» Instructions for the task
Where the string "periodic" appears in a line of the data, show that line.

Stored items from a collection:
'''

Si -10.309 -7.845 1.639
Si -3.564 -5.018 1.648
N -5.021 -4.078 1.551
Si 0.299 -11.762 1.707
Si -5.509 -7.293 1.654
N -3.886 -6.713 1.652
Si -1.64 -0.584 1.654
N -1.13 -10.844 1.784
N -0.043 -4.505 2.43
N -3.882 -11.181 2.513
N -7.732 -4.473 2.479
Si 1.513 -3.838 2.693
Si -4.099 -12.863 2.828
Si -5.233 -10.155 2.804
Si -7.968 -6.154 2.814
Si -0.243 -6.188 2.815
Si -6.17 -3.815 2.803
Si -9.078 -3.445 2.813
Si -1.364 -3.448 2.806
Si -2.342 -10.512 2.908
N -6.524 -11.304 3.022
N 1.359 -6.827 3.019
N -6.33 -6.693 3.043
N -2.646 -4.597 3.036
N -6.54 -2.132 3.029
N -2.664 -8.824 3.05
N 2.137 -4.571 4.11
N -4.986 -9.355 4.341
N -5.558 -4.385 4.325
Si -6.477 -12.308 4.432
N -1.032 -6.395 4.358
Si 2.223 -6.252 4.399
Si -3.545 -8.389 4.462
N -3.881 -6.699 4.472
Si -5.504 -6.112 4.458
Si -2.562 -5.58 4.458
Si -7.431 -1.723 4.455
N -0.005 -8.946 5.318
N -7.606 -8.796 5.269
N -3.867 -2.217 5.287
Si -6.113 -9.565 5.61
Si -0.231 -7.258 5.634
Si -5.208 -3.257 5.584
N -6.726 -11.227 5.794
N 1.42 -6.739 5.84
N -2.67 -4.566 5.839
N -6.495 -2.116 5.831
N -2.624 -8.801 5.854
N -6.32 -6.652 5.869
N -5.513 -9.039 7.141
N -5.042 -4.083 7.098
N -1.029 -7.004 7.172
Si -2.562 -7.817 7.277
Si -5.51 -7.297 7.253
N -3.885 -6.7 7.281
Si -3.579 -4.998 7.252
N -3.88 -6.749 10.066

A periodic cell (N48ReSi35, charge +2, atomic moments summing to 0.9 μB), relaxed in r2SCAN:
84
Lattice="3.8763 -6.7139 5.6197 -7.7525 0 5.6197 -3.8763 -6.7139 -5.6197" pbc="T T T"
N -3.879 -6.738 -3.964
N -2.643 -8.871 -2.593
N -6.334 -6.677 -2.579
N -2.615 -4.592 -2.59
N -1.74 -11.239 -1.39
N -5.022 -9.348 -1.278
N -1.033 -6.375 -1.278
N -1.165 -2.615 -1.268
Si -3.59 -8.399 -1.226
N -3.876 -6.707 -1.168
N -8.798 -6.366 -1.247
Si -2.567 -5.574 -1.152
N -5.589 -4.402 -1.229
Si -5.518 -6.134 -1.143
Re -1.222 -10.041 -0.033
Si -6.181 -9.595 0
Si -7.979 -7.251 0.01
Si -0.197 -7.103 0.019
Si -5.229 -3.262 0.027
Si -2.313 -2.888 0.008
N -2.625 -8.807 0.211
N -6.336 -6.73 0.234
N -2.675 -4.574 0.227
N -5.544 -9.025 1.527
N -8.798 -6.992 1.534
N -1.04 -7.017 1.529
N -5.034 -4.086 1.544
N -1.696 -2.319 1.543
Si -10.301 -7.847 1.635
Si 0.341 -11.781 1.697
N -1.175 -10.873 1.657
Si -2.572 -7.803 1.696
Si -5.515 -7.291 1.652
N -3.885 -6.708 1.652
Si -3.572 -5.002 1.651
Si -1.645 -0.593 1.659
N -3.901 -11.194 2.501
N -7.748 -4.469 2.492
N -0.027 -4.501 2.469
Si 1.528 -3.842 2.707
Si -4.111 -12.88 2.826
Si -5.247 -10.156 2.799
Si -7.967 -6.151 2.804
Si -0.238 -6.183 2.831
Si -6.175 -3.815 2.807
Si -1.373 -3.455 2.806
Si -9.084 -3.43 2.824
Si -2.374 -10.549 2.907
N -6.542 -11.292 3.027
N -2.659 -8.849 3.04
N 1.383 -6.773 3.02
N -6.336 -6.703 3.043
N -2.641 -4.606 3.036
N -6.548 -2.135 3.034
N -5.008 -9.352 4.34
N -5.554 -4.39 4.327
Si -6.475 -12.309 4.421
N -1.034 -6.408 4.357
Si 2.225 -6.276 4.426
Si -5.492 -6.112 4.442
Si -3.549 -8.4 4.47
N -3.875 -6.711 4.461
Si -2.561 -5.585 4.462
Si -7.431 -1.726 4.461
N -7.638 -8.794 5.247
N -0.005 -8.949 5.317
N -3.871 -2.22 5.305
Si -6.103 -9.579 5.622
Si -0.238 -7.269 5.639
Si -5.213 -3.267 5.594
N -6.76 -11.213 5.78
N -2.666 -4.567 5.839
N -6.503 -2.126 5.844
N -2.632 -8.818 5.852
N -6.31 -6.658 5.861
N 1.414 -6.74 5.851
N -5.55 -9.029 7.147
N -5.039 -4.099 7.12
N -1.034 -7.017 7.172
Si -3.569 -5.009 7.247
Si -2.563 -7.831 7.277
Si -5.498 -7.286 7.257
N -3.878 -6.708 7.278
N -3.881 -6.741 10.078

A periodic cell (N48ReSi35, charge -5), relaxed in r2SCAN:
84
Lattice="3.8763 -6.7139 5.6197 -7.7525 0 5.6197 -3.8763 -6.7139 -5.6197" pbc="T T T"
N -3.717 -6.723 -4.098
Si -5.453 -6.93 -3.965
N -2.678 -8.839 -2.662
N -2.629 -4.569 -2.618
N -6.449 -6.895 -2.469
N -1.715 -11.172 -1.389
N -5.014 -9.328 -1.293
N -3.924 -6.635 -1.282
N -8.825 -6.506 -1.291
N -1.025 -6.372 -1.287
N -1.156 -2.604 -1.274
Si -3.557 -8.341 -1.243
Si -5.548 -6.073 -1.216
Si -2.579 -5.551 -1.203
N -5.642 -4.346 -1.212
Si -6.124 -9.589 0.006
Si -7.921 -7.269 -0.024
Si -0.261 -7.304 0.006
Si -5.271 -3.25 0.017
Si -2.304 -2.815 0.042
N -2.642 -8.582 0.071
N -6.299 -6.715 0.224
N -2.667 -4.537 0.206
Re -1.417 -10.246 0.619
Si 0.268 -11.624 1.532
N -8.691 -7.072 1.529
N -1.012 -6.959 1.539
N -5.015 -4.056 1.55
N -1.673 -2.214 1.531
N -5.564 -9.013 1.555
Si -2.312 -8.149 1.65
Si -10.256 -7.844 1.594
Si -5.427 -7.26 1.639
Si -3.542 -5.049 1.629
N -3.834 -6.709 1.675
N -1.517 -11.849 1.902
N -0.012 -4.445 2.448
N -7.742 -4.46 2.505
N -3.927 -11.181 2.64
Si -2.251 -10.472 2.749
Si -7.962 -6.159 2.81
Si -0.212 -6.134 2.787
Si -6.174 -3.804 2.795
Si 1.574 -3.811 2.821
Si -9.118 -3.429 2.805
Si -1.351 -3.374 2.76
Si -4.1 -12.884 2.851
Si -5.227 -10.115 2.879
N -6.527 -11.287 3.049
N -6.312 -6.664 3.021
N 1.393 -6.749 3.004
N -2.63 -4.554 3.022
N -6.544 -2.118 3.026
N -2.792 -8.784 3.165
N -1.024 -6.371 4.337
N -5.554 -4.373 4.321
N -5.111 -9.243 4.384
Si 2.245 -6.102 4.4
Si -2.554 -5.554 4.437
Si -6.414 -12.29 4.478
Si -3.643 -8.357 4.518
N -3.891 -6.639 4.522
Si -5.521 -6.107 4.457
Si -7.438 -1.677 4.454
N -0.037 -8.943 5.32
N -3.827 -2.246 5.295
N -7.736 -8.939 5.366
Si -0.216 -7.252 5.607
Si -5.187 -3.263 5.591
Si -6.237 -9.629 5.667
N 1.424 -6.809 5.737
N -6.348 -6.674 5.834
N -2.641 -4.56 5.85
N -6.455 -2.123 5.787
N -6.203 -11.338 5.852
N -2.668 -8.789 5.884
N -1.041 -6.978 7.14
N -5.028 -4.063 7.118
N -5.507 -9.005 7.153
Si -5.533 -7.281 7.24
Si -2.569 -7.793 7.278
N -3.892 -6.679 7.278
Si -3.565 -4.978 7.28
N -3.867 -6.703 10.041

A periodic cell (N48ReSi35, charge -5, atomic moments summing to 1.6 μB), relaxed in r2SCAN:
84
Lattice="3.8763 -6.7139 5.6197 -7.7525 0 5.6197 -3.8763 -6.7139 -5.6197" pbc="T T T"
N -3.708 -6.763 -4.1
Si -5.449 -6.933 -3.943
N -2.671 -8.847 -2.633
N -2.616 -4.582 -2.616
N -6.462 -6.932 -2.45
N -1.739 -11.18 -1.394
N -5 -9.338 -1.28
N -3.923 -6.642 -1.255
N -8.829 -6.54 -1.308
N -1.034 -6.378 -1.277
N -1.152 -2.603 -1.274
Si -3.539 -8.352 -1.201
Si -5.549 -6.061 -1.238
Si -2.584 -5.55 -1.206
N -5.666 -4.331 -1.21
Si -6.122 -9.591 0.007
Si -7.927 -7.273 -0.029
Si -0.264 -7.327 -0.003
Si -5.273 -3.237 0.004
Si -2.297 -2.805 0.039
N -2.661 -8.578 0.154
N -6.308 -6.698 0.22
N -2.671 -4.53 0.207
Re -1.304 -10.283 0.598
Si 0.291 -11.675 1.507
N -8.687 -7.089 1.535
N -1.035 -6.977 1.545
N -5.029 -4.037 1.548
N -1.677 -2.219 1.537
N -5.565 -9.004 1.554
Si -10.249 -7.868 1.606
Si -2.55 -7.86 1.639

'''

» Result for this task
A periodic cell (N48ReSi35, charge +2, atomic moments summing to 0.9 μB), relaxed in r2SCAN:
A periodic cell (N48ReSi35, charge -5), relaxed in r2SCAN:
A periodic cell (N48ReSi35, charge -5, atomic moments summing to 1.6 μB), relaxed in r2SCAN:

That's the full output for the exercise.